Big John, and its sequel, Big John’s Cajun Queen by Jimmy Dean.
And of course, Teddy Bear; not the one by Elvis (problematic though it may be), but the one by Red Sovine. True Fact: the lyric for that one made it into a Chicken Soup For the Soul book.
Okay, you have to know the difference between crap and a parody of crap; “MacArthur’s Park” is the latter; they were making fun of this type of song, ones where there is much lamentation and gnashing of teeth and rending of garments over trivial things, songs whose writers must have been spoiled brats.
Am I the only one old enough to remember “Sugar, Sugar,” by The Archies? THAT was not a parody.
And let us not forget the immortal “Yummy, Yummy, Yummy (I Got Love in My Tummy).” Oh, yeah? I guess that means you swallow…
I’m surprised the thread lasted so long without “The Wind Beneath my Wings” being mentioned. But the song that I really want to mention is The Jayhawks’ “I’m Gonna Make You Love Me” (charming already, right?)
*We talked for hours at a time
Then I came to my senses
You’re more than a friend
You’re my perfect lover
I’ll never be all you want me to
But that’s all right
I’m gonna make you love me
I’m gonna dry your tears
And we’re gonna stay together
For a million years *
Sounds like it belongs on a CD called “Music to Stalk By.”

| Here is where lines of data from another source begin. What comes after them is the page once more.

Predictions of a model fitted to DFT for materials that may not exist.

1. BaGaAlTe4 (P4/nbm, no. 125), point defect La_Ba: ML-DFT-HSE06 (remark: further charges may be stable) (0/+1) charge transition level above the VBM 1.68 eV
2. Ti7La5N9 (Cm): ML-DFT-r2SCAN predicted band gap 0.00 eV
3. a-La0.73B0.27O1.5: ML-r²SCAN+rVV10 (remark: a learned potential made the glass) mass per unit volume 5.67 g/cc
4. LaLu0.75Al0.25O3/Ba0.5Ca0.5Sn0.75Ti0.25O3 heterojunction on a (001) SrHf0.25Ti0.75O3 substrate: an ML model of a dielectric-dependent hybrid + spin-orbit coupling (remark: this method failed a lab check) conduction band offset ΔE_c (positive if lower in the first layer) -2.36 eV
5. MgSe0.1875S0.8125/In0.5Al0.125Ga0.375P heterojunction on a (001) AlAs0.875Sb0.125 substrate: ML-HSE06 + spin-orbit coupling (remark: this method failed a lab check) valence band offset ΔE_v (positive if lower in the second layer) -1.78 eV
6. bilayer SbTe4Br: ML-r²SCAN+rVV10 (remark: this method failed a lab check) work of adhesion 0.298 J m-2
7. GeAsSe (Pnna, no. 52), (010)-oriented surface, from the bulk band edges: ML-r²SCAN+rVV10 valence band maximum below the vacuum level 5.81 eV
8. K7Ag2As3 (Cc): ML-DFT-r2SCAN shear modulus G 8.9 GPa
9. Bi2Sb3P3 (R3m, no. 160), (01-18)-oriented surface: an ML model of the study of adsorption in HSE06+D4 (starting from r²SCAN's structures) ΔE_H* (HSE06+D4) -0.05 eV
10. monolayer PdS2 on AuAl2(111): ML-r²SCAN+rVV10 with HSE06 band edges (remark: this method failed a lab check) n-type Schottky barrier 0.65 eV
11. Cd3(CO3)2 (P-1, no. 2): ML-DFT-HSE06 ε_∞ 3.32
12. Rb3Ni2P3Ir5 (P4/mmm): ML-vdW-DF3-opt2 formation energy per atom -0.33 eV/atom
13. CrCd6Hg6As23 (R-3c), (0001) surface: ML-r²SCAN+rVV10 work function 4.74 eV
14. Cd2HgZn3P4 (P-3m1, no. 164), (0001)-oriented surface: an ML model of the study of adsorption in HSE06+D4 (starting from r²SCAN's structures) HSE06-D4 adsorption energy of CO -0.31 eV
15. barium tetragermanate-type BaSi4O9 (P321, no. 150), point defect Tb_Ba: ML-DFT-HSE06 (remark: further charges may be stable; 4f levels left out) (0/+1) charge transition level above the VBM 4.87 eV
16. YZn(100) (Pm-3m)/MgAl2O4(100) (Fd-3m): ML-r²SCAN+rVV10 with HSE06 band edges (remark: this method failed a lab check) n-type Schottky barrier 2.35 eV
17. Ca2TaS4 (I4/mmm, no. 139): ML-r²SCAN+rVV10 shear modulus G 40.2 GPa
18. La6IrPt2N (P2_1/c, no. 14), (001)-oriented surface: ML-DFT-r2SCAN surface energy 0.80 J m-2
19. a-Ge0.26As0.16Sb0.04Te0.47S0.07: ML-r²SCAN+D3 (remark: a learned potential made the glass) formation energy per atom 0.04 eV/atom
20. MnCoAl14 (P4/mmm, no. 123), (100)-oriented surface: ML-DFT-r2SCAN surface energy 1.14 J m-2
21. Nb3Mo4 (I4/mmm), (112) surface: ML-DFT-r2SCAN work function 3.96 eV
22. RbMgH3 (P6_3/mmc, no. 194): ML-DFT-r2SCAN formation energy per atom -0.33 eV/atom
23. Ga0.8125In0.1875P/Ga0.4375Al0.5625As heterojunction on a (001) ZnSe substrate: ML-HSE06 + spin-orbit coupling (remark: this method failed a lab check) valence band offset ΔE_v (positive if lower in the second layer) -0.07 eV
24. LaH2 on AlAs(001): ML-r²SCAN with HSE06 band edges (remark: this method failed a lab check) n-type Schottky barrier 0.42 eV
25. VPd3 on β-Ga2O3(-201): ML-DFT-r2SCAN interface energy 1.21 J m-2
26. amorphous Bi48Ta30Hf22 oxide: ML-r²SCAN+rVV10 (remark: a learned potential made the glass) formation energy per atom -2.50 eV/atom
27. Mo, dilute Rh solute: ML-DFT-r2SCAN heat of solution ΔH_sol from the pure element 0.60 eV
28. PtTe5 (Cmmm), neutral Pt vacancy, Pt-rich: ML-DFT-r2SCAN formation energy 1.88 eV
29. interface between Au(111) and Mo-terminated Mo3Si(110): ML-r²SCAN+rVV10 (remark: this method failed a lab check) interfacial work of separation 3.45 J m-2
30. Ga3ScN4 (Cmcm, no. 63), carriers: holes: ML-HSE06 with spin-orbit coupling where it matters, averaged at 300 K, over all directions average effective mass of holes with the HSE06 hybrid functional 1.30 m0
31. interface between CoAl(110) and B-terminated HfB2(0001): ML-r²SCAN+rVV10 (remark: this method failed a lab check) interfacial work of separation 4.61 J m-2
32. Pt2SnO6 (C2/m, no. 12), point defect V_Pt: ML-r²SCAN+rVV10 with HSE06 band edges (remark: further charges may be stable) (-1/0) charge transition level above the VBM 1.63 eV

One Voice: Billy Gillman- Anybody ever heard this little wussy? He’s a little 12 year old sissy boy “country” singer who somebody taught to move on stage like one of those crappy lounge singers. This kid makes me want to PUKE!
Has anyone else seen the Neil Diamond Behind the Music? Boy, everyone they interview on that is just so. . . intense. Everything they say just seems so ultra serious. “Everyone loved Neil Diamond and then. . . (pensive gaze to something off camera and knuckle biting) no one did.”